As you can gather from a recent blog, Sono Sion’s Love Exposure (2008) really impressed me and I’ve been looking forward to seeing his latest release Cold Fish (2011) ever since. I can assure that I was not disappointed. This ultragoreistic black comedy is apparently based on a serial killing that took place in Japan in the 1990’s. An exotic dog-breeder Gen Sekine and his common law wife Hiroko Kazama poisoned at least four people and then dismembered and disposed of the remains. The couple were eventually caught and hung for their endeavours. With Sono’s film substitute tropical fish breeder for exotic dog-breeder and you’re some way there.
Shamoto Nobuyuki (Fukikoshi Mitsuru, Love Exposure 2009, The Twilight Samurai 2002) runs a small tropical fish outlet from his dysfunctional home. His daughter, Mitsuko, is resentful of her stepmother Taeko, who in turn refuses to have sex with her husband for a variety of reasons. When Mitsuko is caught shoplifting in a local store, middle-aged rich businessman Murata Yukio offers to mentor the young girl and allow her to work in his much larger, and what seems a more prosperous, tropical fish emporium. Yukio’s attractive sexually obsessed wife Aiko (Kurosawa Asuka, A Snake in June 2002) takes the girl under her wing. Meanwhile Yukio starts a sadistic affair with Taeko who in turn try’s to convince her husband to go into partnership with this rather overpowering businessman. The timid Mr Shamoto soon wishes he had never become involved in Mr Murata rather dubious business affairs.

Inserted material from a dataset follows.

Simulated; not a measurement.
{"formula": "Ca6Bi2PS", "space_group": "P2_1/c", "property": "relaxed structure and formation energy", "method": {"name": "r²SCAN+rVV10", "program": "our DFT code"}, "notes": ["A learned potential took the relaxation's first steps, and DFT finished it. No distortion of lower symmetry was looked for, except any that an order of spins or orbitals brings, so the crystal may be unstable against one.", "The values with spin–orbit coupling rest on a further run, with no atom moved and the spins started along c. All the others leave it out. In our tests on six compounds, our DFT code and VASP differed by 0.01 eV per atom on average in the coupling's effect on the formation energy.", "The hull is built from a list of measured and predicted phases of these elements, in the same method. Most of those were relaxed by a learned potential and then loosely by DFT, which in a few left the potential's cell as it was.", "Without spin–orbit coupling, which lowers free atoms of Tl, Pb, Bi and Po, the cohesive energy is too high.", "The states at the Fermi level are averaged over about 0.1 eV.", "A label such as Ca1 counts that element's sites, in the structure's order.", "Our list of phases has no other structure of this formula, so none was compared."], "caution": "Some of these results are doubtful; see the notes after them.", "values": {"formation_energy_eV_per_atom": -1.318, "energy_above_hull_meV_per_atom": 95, "cohesive_energy_eV_per_atom": 3.82, "band_gap_eV": 0.0, "states_at_fermi_level_per_eV_per_atom": 0.27, "unenhanced_sommerfeld_coefficient_mJ_per_K2_per_mol_of_atoms": 0.65, "density_g_per_cm3": 3.97, "volume_Å3_per_atom": 30.2, "magnetic_order": "ferromagnetic", "kind_of_order_is_decided_in_this_method": true, "net_moment_μB_per_formula_unit": 0.99, "formation_energy_with_spin_orbit_eV_per_atom": -1.306, "band_gap_with_spin_orbit_eV": 0.0, "states_at_fermi_level_with_spin_orbit_per_eV_per_atom": 0.27, "dimensions_of_bonding": 3, "is_polar": false, "nearest_neighbours_Å": {"Ca–P": 2.74, "Ca–S": 2.76, "Ca–Bi": 3.19}, "neighbours": {"Ca1": "1 P at 2.74 Å, 1 S at 2.76 Å (P–Ca–S 143°) and 2 Bi at 3.19 and 3.21 Å [CaPSBi₂, with angles of 90 to 143°]", "Ca2": "1 P at 2.83 Å, 1 S at 2.83 Å (P–Ca–S 145°) and 3 Bi (1 at 3.22, 1 at 3.38 and 1 at 3.63 Å)", "Ca3": "1 P at 2.80 Å, 1 S at 2.88 Å and 3 Bi (1 at 3.21, 1 at 3.36 and 1 at 3.68 Å)", "Bi": "8 Ca at 3.19 to 3.68 Å [1 more Ca at 4.26 Å]", "P": "6 Ca (2 at 2.74, 2 at 2.80 and 2 at 2.83 Å) [PCa₆ octahedron]", "S": "6 Ca (2 at 2.76, 2 at 2.83 and 2 at 2.88 Å) [SCa₆ octahedron, angles 86 to 94°]"}, "shortest_distances_of_other_pairs_Å": {"Ca–Ca": 3.85}, "lowest_mixture_of_other_formulas": [{"formula": "Ca5Bi3", "space_group": "Pnma", "share_of_atoms": 0.4, "formation_energy_eV_per_atom": -1.048, "structure_is_from": "the Materials Project"}, {"formula": "Ca5BiP2", "space_group": "I4/mcm", "share_of_atoms": 0.4, "formation_energy_eV_per_atom": -1.24, "structure_is_by_analogy": true}, {"formula": "CaS", "space_group": "Fm-3m", "share_of_atoms": 0.2, "formation_energy_eV_per_atom": -2.485, "structure_is_from": "the Materials Project"}], "energy_above_that_mixture_meV_per_atom": 95}, "structure": {"cell": {"a": 7.181, "b": 8.044, "c": 12.681, "beta": 124.47}, "sites": [["Ca", "4e", 0.1362, 0.0389, 0.2491], ["Ca", "4e", 0.2355, 0.6963, 0.0537], ["Ca", "4e", 0.3737, 0.1892, 0.0559], ["Bi", "4e", 0.2845, 0.0878, 0.7473], ["P", "2a", 0, 0, 0], ["S", "2d", 0.5, 0, 0.5]], "relaxed_in": "r²SCAN+rVV10", "before_relaxation": {"source": "a calculated one from the Alexandria database", "space_group": "P2_1/c", "cell": {"a": 7.281, "b": 8.042, "c": 12.836, "beta": 124.46}, "sites": [["Ca", "4e", 0.1418, 0.0366, 0.249], ["Ca", "4e", 0.2352, 0.6966, 0.0521], ["Ca", "4e", 0.3664, 0.1902, 0.0528], ["Bi", "4e", 0.2816, 0.083, 0.7483], ["P", "2a", 0, 0, 0], ["S", "2d", 0.5, 0, 0.5]]}}, "notes_on_the_results": {"notes": ["The formation energy is relative to fcc Ca, rhombohedral Bi, black P (measured enthalpies usually start from red P or else from white P, which lies higher) and orthorhombic S₈.", "DFT often gives a metal weak moments that the real one lacks, so this one's may not be real.", "It has no gap, as the valence and conduction bands overlap, by at least 0.32 eV.", "With spin–orbit coupling it has no gap, as the valence and conduction bands, of both spins together, overlap by at least 0.31 eV. Without it there is none, as they overlap by at least 0.32 eV. The two overlaps come from different k-points, so a change in them needn't all be the coupling's."], "on_the_method": {"known_error": "On compounds with a large volume per atom in our tests, it missed measured formation enthalpies by 0.06 eV per atom and volumes by 1.7% on average. Its competing phases and elements may have used any of our builds. Put on one zero, their energies agreed within 0.13 meV per atom in nine of ten, but about one magnetic run in fifty ended in another state."}}, "run_times": {"relaxation_and_ground_state": ["The learned potential PET-MAD, first guess at the structure, which DFT may not use (20 atoms): 12 s on 4 vCPUs (AMD EPYC).", "Our DFT code, r²SCAN+rVV10 single point, 14 runs (20 atoms): from 9 s (18 k-points, spin-polarised) to 2.9 min (144 k-points, spin-polarised) on 16 vCPUs, summing to 8.4 min.", "Our DFT code, r²SCAN+rVV10 relaxation, 3 runs (20 atoms): from 57 s (72 k-points, 4 steps) to 71 s (72 k-points, spin-polarised, 6 steps) on 16 vCPUs (Intel Xeon), summing to 3.2 min.", "Our DFT code, r²SCAN+rVV10 single point with band energies, 4 runs (20 atoms, 144 k-points, spin-polarised): from 31 s (bands at 5 k-points) to 95 s (bands at 144 k-points) on 16 vCPUs, summing to 4.0 min.", "Our DFT code, r²SCAN+rVV10 single point with density of states (20 atoms, 36 k-points, 288-point k-mesh for the density of states, spin-polarised): 44 s on 16 vCPUs (AMD EPYC).", "Our DFT code, r²SCAN+rVV10+SOC single point with density of states (20 atoms, 36 k-points, 288-point k-mesh for the density of states): 4.9 min on 16 vCPUs (Intel Xeon).", "Our DFT code, r²SCAN+rVV10+SOC single point with band energies (20 atoms, 36 k-points, bands at 16 k-points): 2.3 min on 16 vCPUs (Intel Xeon).", "Together these used 6.3 vCPU-hours."]}}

|Aiko see's the funny side.|
After this fairly ordinary start the movie quickly descends into a manic portrayal of murder, sex and gore with some brutal and shocking scenes similar to those that can be found in Takashi Miike’s somewhat bizarre movies. For some reason these scenes do not seem especially disturbing! The reason for this is the dark, but very funny, black humour and secondly It’s like reading a comic book with lots of violence on the page that you don’t tend to take seriously, does that makes sense? Although I would suggest it may offend some people. Philip French describing it as “rather like attending a school for apprentice butchers” But please don’t think I’m trying to dissuade you from this movie, it’s an intriguing film whose run time of 146 minutes seems no longer than 90 minutes and the acting is absolutely first class with a special mention for the Japanese comedian Denden who plays the outlandish Murata Yukio, his presence on the screen is totally mesmerising, you can’t take your eyes off the man. The cinematography will not offend either. Go on you know you want to see it?